The value of insurers within this context is threefold, Iyahen said. The first is their risk expertise and analytics. “What underpins the ability of the industry to underwrite these risks is actually their technical capability to understand what risk actually looks like and how is it changing,” she said.
The second value is underwriting. “Despite the big figures that I referenced, those payouts and those benefits are primarily concentrated in developed economies. At the Insurance Development Forum, our efforts are really focused on how we expand insurance and risk capabilities in emerging developing markets. That is relevant is because in these markets, we are talking about 2% to 3% of insurance penetration rates.”
A third value, and one that is also often overlooked, she added, is that insurers are more than underwriters – they are also institutional investors, having about $40trn of assets under management. “It is inherently within the interests of the insurance industry to take climate risk, and resilience and adaptation seriously. If we are not investing adequately in risk reduction, then access to insurance becomes an issue and there are cascading impacts, which can be quite profound,” she said.
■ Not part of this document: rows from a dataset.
Surrogate-model predictions for possibly hypothetical materials (not first-principles results).

amorphous Sb84Ti16 oxynitride with 29% N; ML-r2SCAN meta-GGA (remark: a learned potential made the glass); formation energy per atom (ΔEf) -1.41 eV atom⁻¹
CsInCl4 (cesium indium chloride) in #19, (001) slab; ML-r²SCAN+rVV10; ionization energy 7.63 eV
CuHgGaSe3 (copper mercury gallium selenide) in #74; ML-r2SCAN meta-GGA (remark: without LO-TO splitting); highest phonon wavenumber at q = 0 (without LO–TO splitting) 252 cm-1
LiScCl4 (lithium scandium chloride) in #60; ML-r²SCAN+rVV10; estimated band-gap energy 4.00 eV
MgSe0.5625S0.4375/Ge0.25Si0.75 interface on a (110) Ge substrate; ML-HSE06 + SOC (remark: this method failed a lab check); barrier height for holes going from MgS0.4375Se0.5625 to Si0.75Ge0.25 -2.07 eV
LaSc0.25Al0.75O3/Pb0.5Ba0.5TiO3 interface on a (001) PrScO3 substrate; an ML model of a dielectric-dependent hybrid + SOC (remark: this method failed a lab check); barrier height for holes going from LaAl0.75Sc0.25O3 to Ba0.5Pb0.5TiO3 -0.79 eV
C8H7BrN2 in #14; ML-HSE06 hybrid DFT; electronic contribution to the dielectric constant 3.02
chalcopyrite BeSnP2, Al_Sn; ML-HSE06 hybrid DFT (remark: further charges may be stable); (0/-) thermodynamic transition level above the valence band edge 0.03 eV
Cr16W8Se35S5 in P-1; ML-HSE06 hybrid DFT; estimated band-gap energy 0.47 eV
Li2ScSbSe4 in #10; ML-DD-RSH-CAM with spin-orbit coupling; estimated band-gap energy 1.43 eV
crystalline MoV on top of HfO2; ML-r2SCAN meta-GGA (remark: a learned potential made the glass; this method failed a lab check); effective metal work function 3.93 eV
Sr2O(O2) in #13; ML-r²SCAN+rVV10; bulk modulus B 85 GPa
Nd9H11S8 in R-3m, (01-18) surface; ML-r²SCAN+rVV10 (remark: 4f levels left out); ionization energy 5.01 eV
ScTa2S4 in Imm2; ML-r2SCAN meta-GGA; bulk modulus B 107 GPa
NaFeGa4O8 (sodium iron gallium oxide) in #8; ML-r²SCAN+U; effective mass of a hole (m*h) 6.1 m_e
Ti2In6SiO15 in Cm; ML-r2SCAN meta-GGA; average electron effective mass 0.45 m_e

the a-Nb<sub>2</sub>Si<sub>2</sub>O<sub>9</sub>/AlGaAs<sub>2</sub> insulator-semiconductor interface was studied in ML-r2SCAN with hybrid band edges (remark: a learned potential made the glass; this method failed a lab check), where its band offset CBM(insulator) − CBM(semiconductor) equals 0.26 eV. the a-Hf<sub>0.8</sub>P<sub>0.2</sub>O<sub>2.1</sub>/4H-SiC insulator-semiconductor interface was studied in ML-r2SCAN with hybrid band edges (remark: a learned potential made the glass; this method failed a lab check), where its band offset CBM(insulator) − CBM(semiconductor) equals 1.48 eV. Within ML-r2SCAN with hybrid band edges, the a-Al<sub>0.7</sub>Mg<sub>0.3</sub>O<sub>1.35</sub>/GaAs insulator-semiconductor interface (remark: a learned potential made the glass; this method failed a lab check) is found to have a band offset CBM(insulator) − CBM(semiconductor) of 2.07 eV. Within ML-r2SCAN with hybrid band edges, the a-Ti<sub>0.9</sub>Sc<sub>0.1</sub>O<sub>1.95</sub>/GaN insulator-semiconductor interface (remark: a learned potential made the glass; this method failed a lab check) is found to have a band offset CBM(insulator) − CBM(semiconductor) of 0.66 eV.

The role of insurers requires partnership with the public sector, which is “very easy to talk about” but translating it into action is “a completely different ballgame”, she added. To that end, the IDF set itself the challenge of bringing together chief investment officers from a variety of insurance companies to find out what it would take to invest in these markets, particularly small and medium-sized enterprises. The result of those talks is a blueprint of consensus on their requirements, and the IDF is now working closely with BlackRock to operationalise this and to catalyse even greater action.